* _Work request_
The entries below contain a stretch that opens with the line containing "CdZn₃S₂Te₂ & R3m, No." and closes with the line containing "MnPt₂Li & Fm3̄m, No."; set down that stretch exactly, both ends included, and nothing else.

══ Source information

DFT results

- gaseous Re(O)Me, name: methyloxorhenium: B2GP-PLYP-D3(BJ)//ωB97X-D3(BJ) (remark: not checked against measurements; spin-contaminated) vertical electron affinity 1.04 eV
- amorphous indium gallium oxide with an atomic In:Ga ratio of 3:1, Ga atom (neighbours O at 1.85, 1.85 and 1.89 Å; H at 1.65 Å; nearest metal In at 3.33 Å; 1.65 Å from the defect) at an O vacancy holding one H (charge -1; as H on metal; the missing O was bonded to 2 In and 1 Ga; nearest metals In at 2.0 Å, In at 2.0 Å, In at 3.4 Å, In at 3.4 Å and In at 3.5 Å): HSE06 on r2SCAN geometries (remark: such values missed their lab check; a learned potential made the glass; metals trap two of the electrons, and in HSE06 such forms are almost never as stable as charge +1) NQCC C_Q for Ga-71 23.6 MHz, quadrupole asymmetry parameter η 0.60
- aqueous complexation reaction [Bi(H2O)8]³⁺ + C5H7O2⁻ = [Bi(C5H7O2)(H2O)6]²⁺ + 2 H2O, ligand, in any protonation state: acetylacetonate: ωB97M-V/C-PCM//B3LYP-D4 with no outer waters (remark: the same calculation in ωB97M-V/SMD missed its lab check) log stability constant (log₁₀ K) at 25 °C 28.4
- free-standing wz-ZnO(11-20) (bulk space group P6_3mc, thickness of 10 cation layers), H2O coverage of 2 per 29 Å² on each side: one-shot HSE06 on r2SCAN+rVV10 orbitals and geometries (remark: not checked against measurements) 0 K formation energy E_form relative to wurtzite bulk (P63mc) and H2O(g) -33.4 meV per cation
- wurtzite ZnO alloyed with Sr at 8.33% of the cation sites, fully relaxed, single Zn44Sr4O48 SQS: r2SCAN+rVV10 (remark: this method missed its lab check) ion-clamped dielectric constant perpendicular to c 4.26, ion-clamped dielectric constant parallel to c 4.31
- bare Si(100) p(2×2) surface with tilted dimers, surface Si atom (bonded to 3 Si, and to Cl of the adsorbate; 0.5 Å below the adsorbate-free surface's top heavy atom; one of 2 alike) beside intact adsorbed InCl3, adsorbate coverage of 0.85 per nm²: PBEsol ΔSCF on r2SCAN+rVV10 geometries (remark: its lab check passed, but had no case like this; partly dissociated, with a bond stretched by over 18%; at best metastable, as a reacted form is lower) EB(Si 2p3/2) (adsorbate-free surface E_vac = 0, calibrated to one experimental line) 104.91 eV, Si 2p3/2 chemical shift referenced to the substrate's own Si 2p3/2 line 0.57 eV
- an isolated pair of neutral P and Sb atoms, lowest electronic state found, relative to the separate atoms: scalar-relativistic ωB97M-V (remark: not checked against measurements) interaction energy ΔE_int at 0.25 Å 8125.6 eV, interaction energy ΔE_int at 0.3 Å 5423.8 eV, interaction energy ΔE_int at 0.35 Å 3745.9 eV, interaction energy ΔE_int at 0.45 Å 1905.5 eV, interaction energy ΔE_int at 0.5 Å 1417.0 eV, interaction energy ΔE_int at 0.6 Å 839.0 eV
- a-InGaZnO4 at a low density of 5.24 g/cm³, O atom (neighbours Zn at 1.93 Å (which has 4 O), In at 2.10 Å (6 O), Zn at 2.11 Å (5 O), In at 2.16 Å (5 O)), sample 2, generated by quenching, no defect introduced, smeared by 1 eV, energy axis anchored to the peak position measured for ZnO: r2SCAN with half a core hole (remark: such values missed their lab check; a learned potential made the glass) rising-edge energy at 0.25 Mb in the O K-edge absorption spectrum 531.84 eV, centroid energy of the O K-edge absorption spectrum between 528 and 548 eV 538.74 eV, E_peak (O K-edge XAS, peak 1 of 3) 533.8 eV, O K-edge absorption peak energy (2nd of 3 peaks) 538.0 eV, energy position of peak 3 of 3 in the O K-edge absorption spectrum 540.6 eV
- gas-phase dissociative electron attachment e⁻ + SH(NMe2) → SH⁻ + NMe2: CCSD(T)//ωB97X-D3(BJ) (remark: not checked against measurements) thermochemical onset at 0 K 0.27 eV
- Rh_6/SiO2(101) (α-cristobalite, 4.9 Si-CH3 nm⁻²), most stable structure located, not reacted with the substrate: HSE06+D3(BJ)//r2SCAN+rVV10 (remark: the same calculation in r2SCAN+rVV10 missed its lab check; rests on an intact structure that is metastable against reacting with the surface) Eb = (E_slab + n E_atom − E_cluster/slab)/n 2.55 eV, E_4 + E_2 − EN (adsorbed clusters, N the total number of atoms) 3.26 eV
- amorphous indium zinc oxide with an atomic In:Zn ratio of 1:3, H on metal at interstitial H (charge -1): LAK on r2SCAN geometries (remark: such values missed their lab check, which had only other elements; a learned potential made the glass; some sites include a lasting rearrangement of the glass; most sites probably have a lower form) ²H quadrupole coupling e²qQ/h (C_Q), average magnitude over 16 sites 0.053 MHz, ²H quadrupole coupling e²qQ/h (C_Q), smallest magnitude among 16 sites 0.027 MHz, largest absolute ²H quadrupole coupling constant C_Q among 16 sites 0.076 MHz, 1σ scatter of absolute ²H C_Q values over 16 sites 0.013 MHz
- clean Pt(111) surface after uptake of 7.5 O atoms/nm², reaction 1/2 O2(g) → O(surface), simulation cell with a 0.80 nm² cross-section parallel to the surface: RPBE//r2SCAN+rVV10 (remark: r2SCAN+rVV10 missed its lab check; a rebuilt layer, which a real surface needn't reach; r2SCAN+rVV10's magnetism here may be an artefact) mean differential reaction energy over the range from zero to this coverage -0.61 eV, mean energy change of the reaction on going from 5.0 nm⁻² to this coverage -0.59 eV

════
══ Source information

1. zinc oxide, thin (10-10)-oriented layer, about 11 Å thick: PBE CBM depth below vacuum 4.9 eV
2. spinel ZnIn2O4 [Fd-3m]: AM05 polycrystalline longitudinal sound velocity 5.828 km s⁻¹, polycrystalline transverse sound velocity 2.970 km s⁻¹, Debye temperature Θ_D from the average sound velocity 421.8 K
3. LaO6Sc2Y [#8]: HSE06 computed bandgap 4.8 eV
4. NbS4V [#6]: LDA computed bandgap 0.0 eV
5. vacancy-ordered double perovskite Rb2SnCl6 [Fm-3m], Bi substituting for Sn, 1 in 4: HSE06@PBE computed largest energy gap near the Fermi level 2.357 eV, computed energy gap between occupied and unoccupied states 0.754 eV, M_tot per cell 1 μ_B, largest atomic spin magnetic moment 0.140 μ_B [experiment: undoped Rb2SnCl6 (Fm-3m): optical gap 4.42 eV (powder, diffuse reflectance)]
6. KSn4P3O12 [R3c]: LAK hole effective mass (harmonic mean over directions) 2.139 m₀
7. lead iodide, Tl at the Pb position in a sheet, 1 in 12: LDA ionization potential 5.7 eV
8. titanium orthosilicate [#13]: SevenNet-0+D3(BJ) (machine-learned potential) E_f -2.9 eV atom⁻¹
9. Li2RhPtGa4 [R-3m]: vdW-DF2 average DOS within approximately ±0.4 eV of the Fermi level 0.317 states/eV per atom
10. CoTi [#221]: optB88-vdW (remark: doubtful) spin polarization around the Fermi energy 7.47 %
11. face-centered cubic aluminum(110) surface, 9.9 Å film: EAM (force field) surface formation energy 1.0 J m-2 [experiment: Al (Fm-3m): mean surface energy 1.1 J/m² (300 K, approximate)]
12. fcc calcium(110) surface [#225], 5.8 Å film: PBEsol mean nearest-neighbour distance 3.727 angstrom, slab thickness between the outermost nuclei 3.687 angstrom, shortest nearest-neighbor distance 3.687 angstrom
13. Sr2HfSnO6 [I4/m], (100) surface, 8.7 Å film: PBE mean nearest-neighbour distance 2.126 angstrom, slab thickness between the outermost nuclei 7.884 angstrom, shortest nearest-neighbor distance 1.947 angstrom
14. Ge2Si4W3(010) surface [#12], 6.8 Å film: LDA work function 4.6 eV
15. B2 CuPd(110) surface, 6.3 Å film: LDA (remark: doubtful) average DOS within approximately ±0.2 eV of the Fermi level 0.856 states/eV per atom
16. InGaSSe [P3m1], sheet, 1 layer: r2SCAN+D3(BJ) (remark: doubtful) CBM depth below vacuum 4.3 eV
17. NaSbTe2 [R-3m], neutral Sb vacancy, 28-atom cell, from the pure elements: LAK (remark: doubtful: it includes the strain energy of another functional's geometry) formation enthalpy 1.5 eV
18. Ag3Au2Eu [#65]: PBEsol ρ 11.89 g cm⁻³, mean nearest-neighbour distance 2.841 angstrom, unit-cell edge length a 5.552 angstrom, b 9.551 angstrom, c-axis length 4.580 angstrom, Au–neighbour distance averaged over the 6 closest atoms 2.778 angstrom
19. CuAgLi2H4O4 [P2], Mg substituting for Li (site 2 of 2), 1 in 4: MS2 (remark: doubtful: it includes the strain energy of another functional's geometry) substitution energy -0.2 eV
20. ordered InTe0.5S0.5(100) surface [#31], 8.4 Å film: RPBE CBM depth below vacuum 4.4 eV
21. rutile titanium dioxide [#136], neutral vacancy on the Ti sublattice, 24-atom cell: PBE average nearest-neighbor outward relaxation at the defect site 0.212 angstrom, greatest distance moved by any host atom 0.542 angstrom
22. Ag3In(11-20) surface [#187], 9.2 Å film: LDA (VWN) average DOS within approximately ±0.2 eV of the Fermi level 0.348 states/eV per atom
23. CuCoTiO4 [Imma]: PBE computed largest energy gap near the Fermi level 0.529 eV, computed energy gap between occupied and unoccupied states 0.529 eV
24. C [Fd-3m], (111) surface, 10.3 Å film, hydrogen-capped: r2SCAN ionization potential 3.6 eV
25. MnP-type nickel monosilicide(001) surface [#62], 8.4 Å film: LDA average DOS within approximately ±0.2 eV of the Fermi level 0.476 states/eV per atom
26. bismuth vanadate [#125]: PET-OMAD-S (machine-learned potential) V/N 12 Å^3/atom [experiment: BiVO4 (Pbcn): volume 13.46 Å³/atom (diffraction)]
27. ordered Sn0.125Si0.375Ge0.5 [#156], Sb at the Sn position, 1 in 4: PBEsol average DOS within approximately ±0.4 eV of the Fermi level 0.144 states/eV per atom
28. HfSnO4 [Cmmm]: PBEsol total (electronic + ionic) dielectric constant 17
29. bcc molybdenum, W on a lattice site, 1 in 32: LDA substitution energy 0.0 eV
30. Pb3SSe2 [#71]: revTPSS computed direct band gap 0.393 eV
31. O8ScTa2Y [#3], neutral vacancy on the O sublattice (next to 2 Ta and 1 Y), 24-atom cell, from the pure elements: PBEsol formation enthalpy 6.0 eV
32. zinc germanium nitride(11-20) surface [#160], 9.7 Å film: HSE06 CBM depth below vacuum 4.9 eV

════
══ Source information

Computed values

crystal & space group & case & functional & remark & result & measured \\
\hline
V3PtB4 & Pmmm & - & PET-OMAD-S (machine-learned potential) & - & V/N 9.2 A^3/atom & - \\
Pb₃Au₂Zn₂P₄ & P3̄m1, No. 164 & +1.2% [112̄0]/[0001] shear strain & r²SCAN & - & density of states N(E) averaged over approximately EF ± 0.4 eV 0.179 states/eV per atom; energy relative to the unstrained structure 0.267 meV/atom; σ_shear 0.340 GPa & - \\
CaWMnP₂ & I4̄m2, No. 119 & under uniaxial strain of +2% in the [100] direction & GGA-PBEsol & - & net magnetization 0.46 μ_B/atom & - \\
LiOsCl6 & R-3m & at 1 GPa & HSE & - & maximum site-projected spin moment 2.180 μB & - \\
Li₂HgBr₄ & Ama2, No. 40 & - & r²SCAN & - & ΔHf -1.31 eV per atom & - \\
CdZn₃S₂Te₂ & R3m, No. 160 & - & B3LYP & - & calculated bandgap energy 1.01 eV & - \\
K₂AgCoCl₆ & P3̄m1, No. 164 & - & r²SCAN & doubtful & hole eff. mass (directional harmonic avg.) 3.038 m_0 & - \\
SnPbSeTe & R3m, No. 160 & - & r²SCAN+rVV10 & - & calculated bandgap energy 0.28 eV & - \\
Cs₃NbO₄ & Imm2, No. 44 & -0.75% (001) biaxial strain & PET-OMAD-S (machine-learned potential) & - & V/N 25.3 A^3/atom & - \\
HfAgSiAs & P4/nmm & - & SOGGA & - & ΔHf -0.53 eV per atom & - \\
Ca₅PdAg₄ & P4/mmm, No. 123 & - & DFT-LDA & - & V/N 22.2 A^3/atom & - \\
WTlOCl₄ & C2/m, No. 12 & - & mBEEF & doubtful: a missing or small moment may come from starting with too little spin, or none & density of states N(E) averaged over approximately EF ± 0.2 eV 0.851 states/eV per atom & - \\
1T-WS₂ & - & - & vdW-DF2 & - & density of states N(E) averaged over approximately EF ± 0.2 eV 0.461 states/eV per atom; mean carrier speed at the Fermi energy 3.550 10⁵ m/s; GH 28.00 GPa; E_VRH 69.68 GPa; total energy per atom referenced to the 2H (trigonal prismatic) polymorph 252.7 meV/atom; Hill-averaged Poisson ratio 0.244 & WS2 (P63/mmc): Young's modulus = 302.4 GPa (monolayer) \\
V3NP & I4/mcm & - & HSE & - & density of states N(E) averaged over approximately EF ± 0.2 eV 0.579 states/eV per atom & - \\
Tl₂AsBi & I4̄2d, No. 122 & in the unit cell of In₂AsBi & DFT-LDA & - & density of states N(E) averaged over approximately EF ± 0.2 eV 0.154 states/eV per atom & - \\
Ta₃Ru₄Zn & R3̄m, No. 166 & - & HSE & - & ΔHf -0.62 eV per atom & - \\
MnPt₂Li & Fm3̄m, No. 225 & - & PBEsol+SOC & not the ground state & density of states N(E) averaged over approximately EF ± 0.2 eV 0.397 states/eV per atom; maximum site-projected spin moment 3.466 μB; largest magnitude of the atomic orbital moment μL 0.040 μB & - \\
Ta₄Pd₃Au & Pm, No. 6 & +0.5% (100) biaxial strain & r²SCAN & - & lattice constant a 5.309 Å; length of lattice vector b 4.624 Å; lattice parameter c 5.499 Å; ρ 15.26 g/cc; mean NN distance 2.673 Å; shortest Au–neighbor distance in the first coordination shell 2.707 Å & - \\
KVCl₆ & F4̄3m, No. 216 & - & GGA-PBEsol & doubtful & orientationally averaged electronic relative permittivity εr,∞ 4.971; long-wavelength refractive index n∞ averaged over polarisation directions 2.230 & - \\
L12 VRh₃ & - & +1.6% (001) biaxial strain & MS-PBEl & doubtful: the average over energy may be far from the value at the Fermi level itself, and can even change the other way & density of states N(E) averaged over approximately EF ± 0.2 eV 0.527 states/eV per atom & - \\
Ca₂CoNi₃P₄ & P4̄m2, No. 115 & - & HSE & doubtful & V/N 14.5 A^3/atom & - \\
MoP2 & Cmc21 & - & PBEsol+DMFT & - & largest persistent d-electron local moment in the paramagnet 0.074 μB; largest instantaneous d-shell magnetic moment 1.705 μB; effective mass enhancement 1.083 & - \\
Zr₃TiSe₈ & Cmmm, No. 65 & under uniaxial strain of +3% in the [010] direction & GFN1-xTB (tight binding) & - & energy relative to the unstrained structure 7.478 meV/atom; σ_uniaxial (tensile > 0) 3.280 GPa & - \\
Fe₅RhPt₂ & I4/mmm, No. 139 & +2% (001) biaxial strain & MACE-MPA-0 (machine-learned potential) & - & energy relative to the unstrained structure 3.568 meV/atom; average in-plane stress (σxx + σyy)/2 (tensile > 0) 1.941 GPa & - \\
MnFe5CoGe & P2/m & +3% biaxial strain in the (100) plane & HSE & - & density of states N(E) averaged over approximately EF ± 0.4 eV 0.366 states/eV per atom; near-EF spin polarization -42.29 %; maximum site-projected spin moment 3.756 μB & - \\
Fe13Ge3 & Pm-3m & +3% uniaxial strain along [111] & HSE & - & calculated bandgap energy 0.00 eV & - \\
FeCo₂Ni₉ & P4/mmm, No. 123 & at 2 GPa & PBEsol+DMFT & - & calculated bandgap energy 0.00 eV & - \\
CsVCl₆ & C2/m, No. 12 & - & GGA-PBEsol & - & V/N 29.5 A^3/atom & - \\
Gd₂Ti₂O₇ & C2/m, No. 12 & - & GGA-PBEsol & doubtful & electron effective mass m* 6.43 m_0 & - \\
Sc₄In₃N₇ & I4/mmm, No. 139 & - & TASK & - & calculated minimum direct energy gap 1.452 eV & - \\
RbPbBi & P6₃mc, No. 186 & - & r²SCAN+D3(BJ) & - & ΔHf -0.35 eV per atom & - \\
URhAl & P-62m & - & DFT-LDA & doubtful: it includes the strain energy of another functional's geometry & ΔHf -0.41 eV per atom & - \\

════

* _Written response_
CdZn₃S₂Te₂ & R3m, No. 160 & - & B3LYP & - & calculated bandgap energy 1.01 eV & - \\
K₂AgCoCl₆ & P3̄m1, No. 164 & - & r²SCAN & doubtful & hole eff. mass (directional harmonic avg.) 3.038 m_0 & - \\
SnPbSeTe & R3m, No. 160 & - & r²SCAN+rVV10 & - & calculated bandgap energy 0.28 eV & - \\
Cs₃NbO₄ & Imm2, No. 44 & -0.75% (001) biaxial strain & PET-OMAD-S (machine-learned potential) & - & V/N 25.3 A^3/atom & - \\
HfAgSiAs & P4/nmm & - & SOGGA & - & ΔHf -0.53 eV per atom & - \\
Ca₅PdAg₄ & P4/mmm, No. 123 & - & DFT-LDA & - & V/N 22.2 A^3/atom & - \\
WTlOCl₄ & C2/m, No. 12 & - & mBEEF & doubtful: a missing or small moment may come from starting with too little spin, or none & density of states N(E) averaged over approximately EF ± 0.2 eV 0.851 states/eV per atom & - \\
1T-WS₂ & - & - & vdW-DF2 & - & density of states N(E) averaged over approximately EF ± 0.2 eV 0.461 states/eV per atom; mean carrier speed at the Fermi energy 3.550 10⁵ m/s; GH 28.00 GPa; E_VRH 69.68 GPa; total energy per atom referenced to the 2H (trigonal prismatic) polymorph 252.7 meV/atom; Hill-averaged Poisson ratio 0.244 & WS2 (P63/mmc): Young's modulus = 302.4 GPa (monolayer) \\
V3NP & I4/mcm & - & HSE & - & density of states N(E) averaged over approximately EF ± 0.2 eV 0.579 states/eV per atom & - \\
Tl₂AsBi & I4̄2d, No. 122 & in the unit cell of In₂AsBi & DFT-LDA & - & density of states N(E) averaged over approximately EF ± 0.2 eV 0.154 states/eV per atom & - \\
Ta₃Ru₄Zn & R3̄m, No. 166 & - & HSE & - & ΔHf -0.62 eV per atom & - \\
MnPt₂Li & Fm3̄m, No. 225 & - & PBEsol+SOC & not the ground state & density of states N(E) averaged over approximately EF ± 0.2 eV 0.397 states/eV per atom; maximum site-projected spin moment 3.466 μB; largest magnitude of the atomic orbital moment μL 0.040 μB & - \\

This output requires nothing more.